By California Black Media

Republican lawmakers gathered outside of the Employee Development Department in Sacramento on Jan. 23 to call for the repeal of AB5, the five-year old California law that reclassified gig workers and other independent contractors as W-2 employees under the state’s labor code.
Organizers said they also held the rally to push back against current efforts in Washington to pass a similar federal law.

“We are here to talk about this very important issue – a battle we have fought for many years – to stop this disastrous AB 5 policy,” said Assembly Republican Leader James Gallagher (R-Yuba City).
Now, that threat has gone national as we have seen this new rule being pushed out of the Biden administration,” Gallagher continued.

On Jan. 10, the U.S. Department of Labor issued a new rule providing guidance on “on how to analyze who is an employee or independent contractor under the Fair Labor Standards Act (FLSA).”
“This final rule rescinds the Independent Contractor Status Under the Fair Labor Standards Act rule (2021 IC Rule), that was published on January 7, 2021, and replaces it with an analysis for determining employee or independent contractor status that is more consistent with the FLSA as interpreted by longstanding judicial precedent,” a Department of Labor statement reads.
U.S. Congressmember Kevin Kiley (R-CA-3), who is a former California Assemblymember, spoke at the rally.

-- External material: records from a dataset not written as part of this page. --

## Cs₂KLa₃Te₃Se₃ in #1
HISS+SOC results
remark: doubtful: it includes the strain energy of another functional's geometry
excess enthalpy over a mechanical mixture of C2/m Cs₂KLa₃Te₆ and C2/m Cs₂KLa₃Se₆: 7.875 meV per atom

According to DFT (r2SCAN), ScMgPdAu [F-43m] has a states at the Fermi level of 0.51 per eV per atom.

At the DFT (r2SCAN) level, Sr2GdCu2RuO8 [P4/mmm] shows a net moment of 0.00 μB per atom.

DFT results

SCAN+rVV10 gives Ga2At3 in I41/amd (+0.75% isotropic strain within the (110) plane) a theoretical E_gap of 0.00 eV.
DFT-LDA predicts that In2Al3N5 in R3m (at 15 GPa) has a theoretical E_gap of 1.11 eV.
HSEsol gives ScLaAgCu in F-43m a theoretical E_gap of 0.00 eV.
DD-r2SCANH gives Cd3In2GaP3Se3 in Cm (+0.8% isotropic strain within the (010) plane) a theoretical E_gap of 1.52 eV.
r2SCANh predicts that TlInBi2S4 in R-3m (1/1 SL) has a theoretical E_gap of 0.64 eV.
HSE06 hybrid DFT predicts that TaNbPt2 in C2/m has a theoretical E_gap of 0.00 eV.
WC gives Pt3Pd3Ag3In2Ga in Cmm2 a theoretical E_gap of 0.00 eV.
SOGGA11 predicts that ordered In0.75Ga0.25As0.75Sb0.25 in Pm has a theoretical E_gap of 0.00 eV.
HISS predicts that Ca6CuAu2Bi3 in Immm (remark: doubtful: the k-points may have missed a band edge, or a crossing of bands) has a theoretical E_gap of 0.17 eV.
DD-r2SCANH predicts that BaCa2PBi in P4mm has a theoretical E_gap of 2.14 eV.
DFT-LDA gives ordered Ga0.6In0.4P0.8Sb0.2 in Imm2 (remark: doubtful: the gap is so narrow that the bands may be crossed or inverted) a theoretical E_gap of 0.06 eV.
HSE06 hybrid DFT predicts that tetragonal silicon(IV) sulfide in I-42d (ε_biax = +1.6% in the (110) plane, all other strains zero) has a theoretical E_gap of 4.33 eV.
DFT (PBEsol) predicts that Ba2Zn2O2SeTe in P3m1 has a theoretical E_gap of 0.99 eV.
r2SCAN+SOC gives Ba2AuP in Fm-3m a theoretical E_gap of 0.84 eV.
When unstrained LuPO4 (I41/amd) is measured, the band gap is 8.27 eV (approximate value). sX-LDA predicts that xenotime-type lutetium(III) phosphate (-1.5% axial strain in the [001] direction) has a theoretical E_gap of 7.84 eV.
r2SCAN-L predicts that ordered In0.25Ga0.5Al0.25As in P-42m has a theoretical E_gap of 0.71 eV.
WC predicts that MgLaAuGa in F-43m has a theoretical E_gap of 0.00 eV.
DFT-LDA predicts that NaLiBeS2 in Ima2 has a theoretical E_gap of 3.85 eV.
BLYP predicts that ordered Hg0.25Zn0.75Se0.5Te0.5 in P3m1 (+3% axial strain in the [11-20] direction) has a theoretical E_gap of 0.00 eV.
HISS gives In3Te4 in R-3m (+1% isotropic strain within the (0001) plane) a theoretical E_gap of 0.00 eV.
DFT-LDA gives Na2CdO2 in I4/mmm a theoretical E_gap of 1.44 eV.
TPSSh predicts that ordered Cd0.2Hg0.2Zn0.6S in R3m has a theoretical E_gap of 1.65 eV.
r2SCAN meta-GGA gives Mg2S3O in P21 a theoretical E_gap of 2.02 eV.
HSE06 hybrid DFT predicts that TaCr2 in I41/amd has a theoretical E_gap of 0.00 eV.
Calculated properties

| Compound | Symmetry | Case | Functional | Strain normal to the (0001) plane [%] |
|---|---|---|---|---|
| hexagonal Al1 C2 Nb3 | P6₃/mmc, hexagonal | under biaxial strain of -2% in the (0001) plane | r2SCAN | 1.488 |
| CoPtCu6 | P-6m2 | -1.5% biaxial strain in the (0001) plane | PBE | 1.150 |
Simulation summary

RbKAgP (Amm2), neutral Ag vacancy, 32-atom cell
functional: HSE06 hybrid DFT
calculated largest spacing between adjacent energy levels near the Fermi level: 1.396 eV
calculated HOMO-LUMO energy gap ΔEHL: 0.000 eV

trigonal Sn2Sb2Se5 (No. 164), Se_Sb^{×} center, 36 atoms/cell
functional: HSE06 hybrid DFT
calculated largest spacing between adjacent energy levels near the Fermi level: 0.430 eV
calculated HOMO-LUMO energy gap ΔEHL: 0.000 eV

rhombohedral KB2SbO6 (No. 148), Mo_Sb center, site fraction 1/4
functional: DFT (PBEsol)
remark: doubtful
calculated largest spacing between adjacent energy levels near the Fermi level: 2.407 eV

monoclinic Be2Sn2P3As (No. 5), In_Sn center, site fraction 1/8
functional: LAK
calculated largest spacing between adjacent energy levels near the Fermi level: 1.324 eV
calculated HOMO-LUMO energy gap ΔEHL: 0.000 eV

monoclinic H4CoO2Br2 (No. 12)
functional: r2SCAN meta-GGA
remark: doubtful
calculated largest spacing between adjacent energy levels near the Fermi level: 1.677 eV

InAlSb2 (R3m), Ge substituting for In, under -1% of biaxial strain in the (0001) plane ({111} on the underlying cubic axes), 1 in 7
functional: DFT-LDA
calculated largest spacing between adjacent energy levels near the Fermi level: 0.252 eV
calculated HOMO-LUMO energy gap ΔEHL: 0.000 eV

tetragonal ordered RbCl0.75Br0.25 (No. 139), Te_Cl center (site 1 of 2), site fraction 1/15
functional: DD-r2SCANH
remark: doubtful
calculated largest spacing between adjacent energy levels near the Fermi level: 3.700 eV

monoclinic CsRbTl2I4 (No. 10)
functional: HSE06 hybrid DFT
calculated largest spacing between adjacent energy levels near the Fermi level: 3.785 eV
calculated HOMO-LUMO energy gap ΔEHL: 3.785 eV

stannite Cu2HgSiTe4 (I-42m)
functional: HSE06 hybrid DFT
calculated largest spacing between adjacent energy levels near the Fermi level: 0.904 eV
calculated HOMO-LUMO energy gap ΔEHL: 0.904 eV

rhombohedral NaScS2 (No. 166)
functional: DFT (PBEsol)
calculated largest spacing between adjacent energy levels near the Fermi level: 1.561 eV
calculated HOMO-LUMO energy gap ΔEHL: 1.561 eV

monoclinic Pb6SnSe4Te3 (No. 8), V_Te^{×} center (site 3 of 3), 42 atoms/cell
functional: HSE06 hybrid DFT
calculated largest spacing between adjacent energy levels near the Fermi level: 0.366 eV
calculated HOMO-LUMO energy gap ΔEHL: 0.366 eV

CoAlCl6, sheet
functional: HISS
calculated largest spacing between adjacent energy levels near the Fermi level: 4.255 eV
calculated HOMO-LUMO energy gap ΔEHL: 4.255 eV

First-principles data

Formula; Symmetry; Case; Theory; Remark; Mean atomic volume [Å³/atom]; measured
BaBiLi; #187; -; DFT-PBEsol; -; 32.6; -
Ba4CaO15Zr5; #65; uniaxial [001] strain of -2%; DFT-PBE; -; 14.7; -
perovskite cesium cadmium fluoride; -; +2% (111) biaxial strain; DFT (r2SCAN); -; 18.4; -
GeSiC2; P-6m2; -; PBEsol+D3(BJ)-ATM; -; 13.9; -
HfN7Nb4Ta2; #8; -0.5% (001) biaxial strain; PET-MAD-S 1.6 (machine-learned potential); -; 10.9; -
C4PtSnTa4; #156; under 3 GPa; PET-MAD-S 1.6 (machine-learned potential); -; 15.5; -
Hg3S8Zn5; #6; uniaxial [010] strain of +2%; DFT (LDA); -; 20.9; -
silicon; -; -; rSCAN; -; 20.1; volume = 20.02 Å³/atom (300 K, diffraction)
GeO8Si3; #143; -; DFT-PBEsol; -; 16.3; -
ruthenium metal; -; -2.4% (11-20) biaxial strain; DFT-PBEsol; -; 12.9; unstrained Ru (P63/mmc): volume = 13.55 Å³/atom (diffraction)
GaN3Sc2; #164; -1.2% (0001) biaxial strain; DFT (r2SCAN); -; 10.5; -
LiAlBiNbO6; Pm; -; CHGNet 0.3.0 (machine-learned potential); doubtful: it relaxed to a cell whose proportions differ from the given one's by over 8%; 12.7; -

Simulation summary

formula  symmetry  method  result  experiment
ScAsO4·H2O  C2/c  DD-r²SCANH with spin-orbit coupling  calculated E$_{gap}$ 8.10 eV  -
B$_{2}$MoNb  Amm2  PBE  volume 10.9 Å3/atom  -
manganic fluoride (MnF$_{3}$)  R-3  r²SCAN+U+rVV10  ρ$_{calc}$ 3.76 g/cm^3; energy above the convex hull of competing phases 22 meV atom⁻¹  MnF3 (triclinic, distorted rhombohedral, P-1): density 3.66 g/cm³ (powder, X-ray diffraction)
Cd$_{4}$Sr  I4/mmm  r2SCAN  volume 25.6 Å3/atom  -
cubic rubidium magnesium trifluoride  -  r2SCAN  calculated E$_{gap}$ 8.34 eV  -
BiBr$_{6}$Cs$_{2}$In  P2$_{1}$/c  HSEsol  ΔE$_{f}$ -1.28 eV atom⁻¹  -
As$_{6}$Li$_{4}$Rh$_{7}$  Im-3m  PBE  volume 15.2 Å3/atom  -
Sr$_{2}$PaCmO$_{6}$  P2$_{1}$/c  r2SCAN  ΔE$_{f}$ -3.54 eV atom⁻¹  -
NiAs-type titanium(II) telluride  P6$_{3}$/mmc  PBEsol  total magnetic moment per atom 0.00 Bohr magnetons per atom  -
CaO$_{3}$Re  R-3c  BEEF-vdW  ΔE$_{f}$ -2.05 eV atom⁻¹  -
calcium tetrahydroborate (Ca(BH$_{4}$)$_{2}$)  P-4m2  r2SCAN  ρ$_{calc}$ 1.17 g/cm^3; energy above the convex hull of competing phases 20 meV atom⁻¹; cohesive energy per atom 3.40 eV atom⁻¹  Ca(BH4)2 (phase not stated): density 1.069 g/cm³
ZrPtP  P63/mmc  r2SCAN  total magnetic moment per atom 0.00 Bohr magnetons per atom  -
ordered Mg$_{0.25}$Hg$_{0.75}$Se  P-4m2  r²SCAN+rVV10  volume 28.2 Å3/atom  -
IrTh  Cmcm  r2SCAN  total magnetic moment per atom 0.00 Bohr magnetons per atom  -
avogadrite (KBF4)  Pnma  r2SCAN  ρ$_{calc}$ 2.60 g/cm^3; energy above the convex hull of competing phases -279 meV atom⁻¹; cohesive energy per atom 5.01 eV atom⁻¹  density 2.559 g/cm³ (293 K)
Ca$_{2}$FeNbO$_{6}$  R3  r²SCAN+U  ρ$_{calc}$ 4.27 g/cm^3; energy above the convex hull of competing phases 54 meV atom⁻¹  -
## Ba4Zr3SnO12 in P4/mmm, +1% biaxial strain parallel to (001)
DFT-r2SCAN results
wavenumber of the lowest-lying optical phonon at the Brillouin zone centre (negative if imaginary): 60.01 cm⁻¹

## VNbO4 in Cmmm, +0.5% biaxial strain parallel to (001)
DFT-PBEsol results
unit cell dimension a: 6.601 Å
lattice parameter b: 6.694 Å
length of lattice vector c: 2.940 Å
mass per unit volume: 5.312 g/cm^3
avg. NN distance rNN: 1.975 Å
d_min(V–first shell): 1.962 Å

## LiFeSnO4 in C2, on the lattice of LiFeTiO4
PBE+U results
calculated bandgap: 2.84 eV

## cubic perovskite AlBiO3 in Pm-3m
r2SCAN+rVV10 results
ΔHf: -2.33 eV atom⁻¹

## elpasolite Cs2LiLaI6
DFT-PBEsol results
atomic volume: 43.3 Å3/atom

## Cs2AgTiF6 in Fm-3m, same cell size and shape as Rb2AgTiF6
DFT-HSE06 results
magnetic moment per atom: 0.10 μB/atom

## lead monosulfide in Fm-3m, same cell size and shape as PbSe
GW (G0W0@LDA) results
calculated bandgap: 1.16 eV
experiment: unstrained PbS (Fm-3m): band gap 0.41 eV (powder, diffuse reflectance)

## Sr2SbTaO6 in P4/mmm, at 8 GPa
DFT-PBE results
unit cell dimension a: 4.114 Å
length of lattice vector c: 8.266 Å
mass per unit volume: 6.813 g/cm^3
avg. NN distance rNN: 2.189 Å

## Mg3CdZn4S8 in Pm
HSE06@PBE results
calculated direct band gap: 3.228 eV

## PbSnSSe in Pmm2, uniaxial ε_[001] = -4.5%, ε⊥ = 0
PET-OMat-S (machine-learned potential) results
E_strained − E_unstrained: 10.75 meV per atom
σ (uniaxial, tension positive): -2.820 GPa

## La2Bi in I4/mmm, +1.5% biaxial strain in the (001) plane
DFT (LDA) results
DOS within ~0.2 eV of EF: 1.410 states/eV per atom

## MnCoAlSn in F-43m
DFT-PBE results
atomic volume: 15.2 Å3/atom

## BaTaNO2 in P4/mmm
HSEsol results
calculated bandgap: 1.41 eV
experiment: BaTaNO2 (cubic perovskite, Pm-3m): band gap 1.8 eV (powder, diffuse reflectance)

## lacunar spinel Mo4GaSe8
DFT-r2SCAN results
magnetic moment per atom: 0.08 μB/atom

## Mg3ZnO4 in C2/m, +1.5% biaxial strain parallel to (001)
optB88-vdW results
atomic volume: 9.9 Å3/atom

## Ta3Ru5B2 in P4/mbm, -3.6% uniaxial strain along [110], other dimensions held
DFT-r2SCAN results
DOS within ~0.4 eV of EF: 0.222 states/eV per atom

“We are here today to warn against the nationalization of one of the worst laws that has ever been passed in California, which has devastated the livelihoods of folks in over 600 professions,” said Kiley, adding that the law has led to a 10.5% decline in self-employment in California.

Kiley blamed U.S Acting Secretary of Labor, July Su, who was the former secretary of the California Labor and Workforce Development Agency, for leading the effort to redefine “contract workers” at the federal level.
Kiley said two separate lawsuits have been filed against Su’s Rule – its constitutionality and the way it was enacted, respectively. He said he is also working on legislation in Congress that puts restrictions on the creation and implementation of executive branch decisions like Su’s.
Assemblymember Kate Sanchez (R-Rancho Santa Margarita) announced that she plans to introduce legislation to repeal AB 5 during the current legislative session.

“So many working moms like myself, who are also raising kids, managing households, were devastated by the effects of AB 5 because they lost access to hundreds of flexible professions,” Sanchez continued. “I’ve been told by many of these women that they have lost their livelihoods as bookkeepers, artists, family caregivers, designers, and hairstylists because of this destructive law.”